Commenting on the findings of the study, DS Rawat, Secretary General, ASSOCHAM, said: “The domestic footwear market is driven by growing fashion consciousness together with increased disposable income among India’s urban middle class which contributes about 45 percent of overall footwear market making India the second largest global producer of footwear across varied segments after China. Low production cost, abundant availability of raw material, ever-evolving retail ecosystem, buying patterns and a huge consumption market are certain basic features that set apart the Indian footwear market.”

The survey also revealed that Indian consumers have become more fashion and brand conscious and due to fast changing fashion trends young professionals tend to update their footwear collection every two to three months and maintain a separate budget of their salary only for shoe shopping. The per capita consumption of shoes in India (number of footwear worn by an individual) is currently about 2.5 shoes per year.
§ §
» **Exercise aim**
Answer these questions from the passage on the Indian footwear market.
(a) What position does DS Rawat hold at ASSOCHAM?
(b) About what percentage of the overall footwear market does India's urban middle class contribute?
(c) How often do young professionals tend to update their footwear collection?
§ §
{"compound": "Cr3Ba4O10", "space_group": "I4/mmm", "method": "ML-r2SCAN meta-GGA", "interband ε2 (2 eV)": 1.34}
{"compound": "HfO(SeO4)", "space_group": "Pc", "method": "ML-r²SCAN shifted to the HSE06 gap", "refractive index at 589 nm": 1.81}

Estimates, from a fitted model

Hi all, just a reminder that the ML-estimated point of fusion of Y₄Ce (#194) is 1340 K.

The room-temperature ML-estimated melting point for EuF₁₃ is approximately 253 kelvin.

Example 2.3. Zr₇Ge₂ has an ML-estimated point of fusion of 1600 kelvins.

monoclinic TiSeS2O10 [Cc], interstitial H atom / ML-r2SCAN with HSE06 band edges (remark: further charges may be stable) / transition level above valence band (+1/0) 2.96 eV
monoclinic MgAg3F6 [P21/c], F on the Ag site / ML-r2SCAN with HSE06 band edges (remark: further charges may be stable) / transition level above valence band (+1/0) 0.66 eV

Neural-network predictions for known or invented materials (not calculations):

According to ML-HSE, a phosphorus atom occupying a sulfur lattice site in GeS₂ [#137] (remark: further charges may be stable) has a (0/-) CTL above the VBM of 1.6 eV.

At the ML-r²SCAN with HSE06 band edges level, a lithium atom occupying a magnesium lattice site in BeMgSi₂N₄ [#82] (remark: further charges may be stable) shows a (0/-) CTL above the VBM of 1.3 eV.

According to ML-r²SCAN with HSE06 band edges, a lithium atom occupying a calcium lattice site in Ca₃Cu₂Zn₂As₄ [#164] (remark: further charges may be stable) has a (0/-) CTL above the VBM of 0.0 eV.

According to ML-r²SCAN with HSE06 band edges, a nitrogen atom occupying a selenium lattice site in ullmannite-type BiIrSe (remark: further charges may be stable) has a (0/-) CTL above the VBM of 0.7 eV.

According to ML-HSE, C on P's site in Sr6Sb2AsP [P21/c] (remark: further charges may be stable) has a (0/-) CTL above the VBM of 1.0 eV.

At the ML-r²SCAN with HSE06 band edges level, a zinc vacancy in KZnGa₃P₄ [#160] (remark: further charges may be stable) shows a (0/-) CTL above the VBM of 0.2 eV.

At the ML-r²SCAN with HSE06 band edges level, a chromium atom occupying a magnesium lattice site in BaMgO₂ [#63] (remark: further charges may be stable) shows a (0/-) CTL above the VBM of 4.1 eV.

At the ML-r²SCAN+rVV10 with HSE06 band edges level, a nitrogen atom occupying an oxygen lattice site in CsAgO [#139] (remark: further charges may be stable) shows a (0/-) CTL above the VBM of 2.3 eV.

According to ML-r²SCAN with HSE06 band edges, a chlorine atom occupying an oxygen lattice site in Hf₁₅C₃Se₂O₄₀ [#121] (remark: further charges may be stable) has a (0/-) CTL above the VBM of 2.8 eV.

According to ML-DD-RSH-CAM, Te vacancy in LuScTe2Se2 [C2/c] (remark: further charges may be stable) has a (0/-) CTL above the VBM of 0.8 eV.

At the ML-DD-RSH-CAM level, a carbon atom occupying a nitrogen lattice site in CdGaON [#29] (remark: further charges may be stable) shows a (0/-) CTL above the VBM of 1.7 eV.

According to ML-r²SCAN+rVV10 with HSE06 band edges, a selenium atom occupying a sulfur lattice site in HfS₂ [#164] (remark: further charges may be stable) has a (0/-) CTL above the VBM of 2.2 eV.

According to ML-r²SCAN with HSE06 band edges, Sc vacancy in LiSc(TeO3)2 [R3] (remark: further charges may be stable) has a (0/-) CTL above the VBM of 1.3 eV.

At the ML-HSE level, antisite gold on the potassium sublattice in Cs₃KAu₆S₅ [#157] (remark: further charges may be stable) shows a (0/-) CTL above the VBM of 2.6 eV.

At the ML-r²SCAN+rVV10 with HSE06 band edges level, a nitrogen atom occupying an oxygen lattice site in SbAsO₃ [#14] (remark: further charges may be stable) shows a (0/-) CTL above the VBM of 1.3 eV.

According to ML-DD-RSH-CAM, a hydrogen interstitial defect in Zn₂TiO₄ [#95] (remark: further charges may be stable) has a (0/-) CTL above the VBM of 5.1 eV.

Bi2MnTiO6 (space group R3, No. 146), interstitial O, in the growth limit that most favours this defect; ML-r2SCAN with HSE06 band edges (remark: further charges may be stable); defect formation enthalpy with the Fermi energy at midgap: 0.83 eV
amorphous SiO2/HfO2 with an oxide layer of 75% Sm and 25% Zr; ML-r2SCAN (remark: a learned potential made the glass; this method failed a lab check; the HfO2 is largely crystalline); change in threshold voltage: -0.396 V
BiC4N2S (space group P-6m2, No. 187); ML-r2SCAN; unscreened plasma frequency: 3.42 eV
amorphous Hf72Zr13Si10Pb5 oxide; ML-r2SCAN with HSE06's shift (remark: a learned potential made the glass; this method failed a lab check); predicted optical gap E_opt from Tauc extrapolation: 5.02 eV
K0.5Ag0.5TaO3/LaIn0.25Y0.75O3 on KTaO3(001); an ML model of a dielectric-dependent hybrid with spin–orbit coupling (remark: this method failed a lab check); conduction band offset of LaIn0.25Y0.75O3 with respect to K0.5Ag0.5TaO3: 2.73 eV
NbZrP metallic glass (atomic ratio Nb:Zr:P = 35:28:37); ML-r2SCAN (remark: a learned potential made the glass); volumetric mass density: 6.50 g/cm^3
a-Ta0.9Al0.1O2.4 on 1L MoS2; ML-r2SCAN with hybrid band edges (remark: a learned potential made the glass; this method failed a lab check); electron injection barrier: 1.15 eV
VOF3 (space group R-3m, No. 166); ML-r2SCAN+rVV10; formation energy: -2.91 eV atom⁻¹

Estimates, from a fitted model

Columns: ML-estimated volume per atom [Å³]; ML-estimated melting point [kelvin]; ML-estimated Debye temperature [kelvin]; ML-estimated thermal conductivity [W/(m K)]; ML-estimated ΔH_f [eV/atom]
Al2HfO4F2, 10.4 2000 604 7.1 -3.76
NaSnAuS3, 24 860 162 0.82 -0.60
RbBa4Ta3B2O15, 14.6 1900 350 1.43 -3.15
KGaH3C6Cl5, 18.9 460 184 1.33 -0.53
Cd2Ni, 18.1 890 235 72 -0.06
Cr2Sr2CsF11 (I4/mmm, #139), 16.3 1300 306 1.24 -3.48
CsSrV5Cu2O16, 15.1 1300 339 1.71 -2.28
RbGa, 38 770 148 1.72 -0.17
MnDySe2ClO6 (P-1, #2), 15.8 1100 286 1.48 -1.90
Sc3Re2Si2.4Ge0.6, 16.9 2100 379 4.12 -0.77
Eu0.3Cd0.7HfSe3, 26 1500 196 0.93 -1.37
NbAg3Se4, 28 1100 159 0.99 -0.45
Mg3P4H20C4N2O12, 9.6 640 423 1.68 -1.29
Ti3Al0.5Ga0.5C2, 12.6 2400 713 26.2 -0.86
SbP6S8Cl5, 26 490 182 1.58 -0.44
TeSe6Cl14, 29 390 139 0.75 -0.46
CaLaZnTaO6, 12.6 2000 414 1.94 -3.17
RuYCa2O6 (Fm-3m, #225), 12.7 2100 502 3.29 -2.76
Ti6H5AlBr2O, 12.6 1300 417 2.21 -0.94
KBaPtS3, 27 1200 191 1.26 -1.34
CsCa(NO2)3, 14.7 720 265 1.43 -1.13
Ce2LiBr7, 30 930 166 0.72 -2.16
Ni3Bi2O6, 12.4 1500 341 2.86 -1.23
GdLiF4, 12.3 1200 364 4.30 -4.03
NaCuBi, 24 770 180 15.9 -0.15
H12OsN5Br3O, 11.6 450 229 1.34 -0.30
CdPrSi, 23 1500 299 4.35 -0.61
Cd2Na2S3O12, 12.6 1100 368 1.94 -1.74
RuH3CO5, 9.7 710 364 3.33 -1.14
HfCuGeP, 15.6 1600 385 20.6 -0.70
CoH6Br4O6, 14.8 430 208 1.53 -0.58
Ti2Gd2Se, 23 1700 256 5.4 -0.85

Estimates, from a fitted model

Columns: ML-estimated lattice constant a [ångströms]; ML-estimated Debye temperature θ_D [K]; ML-estimated thermal conductivity [W m⁻¹ K⁻¹]; ML-estimated volume modulus [GPa]
YbRhO5 (space group P4/mmm), 5.94 316 3.8 96
As12P4PdS12Cl (space group P31c), 11.7 187 1.3 14.1
CaAl2GeH4O8 (space group I41/a), 6.9 626 2.5 100
AgCa2GaSe4 (space group I-42m), 7.9 192 0.8 44.6
Ba3Ta2Zn0.3Cd0.7O9 (space group P-3m1), 5.81 350 2.0 139
Ta0.9W0.1 (space group Im-3m), 7.3 266 45 206
TiTl3 (space group I4/mmm), 4.91 144 16 58
BiGeAs3 (space group R-3), 6.5 213 1.6 48.0
CeMnCl3 (space group I4mm), 6.8 227 1.1 38.0
LiAl0.77Co0.23O2 (space group R-3m), 3.49 775 5.2 143
SmPPt3 (space group Pm-3m), 5.34 216 9 159
La3BiWO9 (space group P63), 7.7 324 1.2 111
K2Ho4O7 (space group I41cd), 7.8 364 2.2 98
Zn4TeO7 (space group F-43m), 7.9 420 4.3 156
AlTbSeBr4 (space group I-4), 11.0 143 0.63 17.2
Ca4Br6O (space group P63mc), 9.1 207 1.0 29.5
TbTl3Au (space group I4mm), 5.51 139 18 62
Zr2Ni8.16Fe3.84P7 (space group P-6), 9.0 430 3.2 187
LaV2Fe10 (space group I4/mmm), 8.7 362 8 124
AlInPbO4 (space group R-3m), 6.6 334 2.8 108
NaZnFeF6 (space group P42/mnm), 6.08 395 2.9 59
Nb5Sn2B (space group I4/mcm), 8.2 363 17 176
La3Ge13Rh4 (space group Pm-3n), 7.5 304 11 110
Sr3Sb2S8 (space group R-3c), 9.0 240 1.1 35.3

Estimates, from a fitted model

# ML-estimated fundamental band gap [eV]; ML-estimated Young modulus [GPa]; ML-estimated volume per atom [Å³]
CuSb0.95Y0.05S2 | 1.38, 66, 20.7
Na3Ca2B3H2O9 | 6.03, 74, 11.05
Nd0.1Pr0.9B3O6 | 6.66, 152, 10.38
KRb3Fe6Bi4O17 | 1.97, 91, 15.12
GeCdPdS4 | 1.93, 47.7, 22.3
B2CoTiO6 | 2.55, 213, 9.17
Mg3TeO6 | 4.56, 205, 10.71
SrSn2Ir4S4 | 1.07, 156, 18.79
# Machine-learning estimates for possibly hypothetical materials (not first-principles results)

Calculations on a Nb-on-Bi substitution (NbBi) in monoclinic Bi2AgSe3Cl in P21/m with ML-r2SCAN+rVV10 with HSE06 band edges (remark: further charges may be stable) yield a transition level ε(1+/0) measured from the VBM of 0.7 eV.

With ML-DD-RSH-CAM, we obtain for an O vacancy (VO) in orthorhombic Zr2MgO5 in Cmcm (remark: further charges may be stable) a transition level ε(1+/0) measured from the VBM of 5.7 eV.

Calculations on an Al-on-C substitution (AlC) in cubic SiC in F-43m with ML-r2SCAN with HSE06 band edges (remark: further charges may be stable) yield a transition level ε(1+/0) measured from the VBM of 1.4 eV.

Calculations on a Ta-on-Si substitution (TaSi) in monoclinic Zn2Si2As3P in C2 with ML-r2SCAN with HSE06 band edges (remark: further charges may be stable) yield a transition level ε(1+/0) measured from the VBM of 0.6 eV.

Calculations on Cr on As's site in Ba3Si2As4 in C2/c with ML-r2SCAN+rVV10 with HSE06 band edges (remark: further charges may be stable) yield a transition level ε(1+/0) measured from the VBM of 0.5 eV.

Calculations on a F-on-O substitution (FO) in orthorhombic SnCaO3 in Pnma with ML-r2SCAN with HSE06 band edges (remark: further charges may be stable) yield a transition level ε(1+/0) measured from the VBM of 4.2 eV.

With ML-DD-RSH-CAM, we obtain for Te vacancy in La3ONTe2 in C2/m (remark: further charges may be stable) a transition level ε(1+/0) measured from the VBM of 2.3 eV.

With ML-DD-RSH-CAM, we obtain for a P-on-Be antisite defect (PBe) in orthorhombic BeSiP2 in Pna21 (remark: further charges may be stable) a transition level ε(1+/0) measured from the VBM of 1.7 eV.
§ §
» **Answer to this task**
(a) Secretary General
(b) About 45 percent
(c) Every two to three months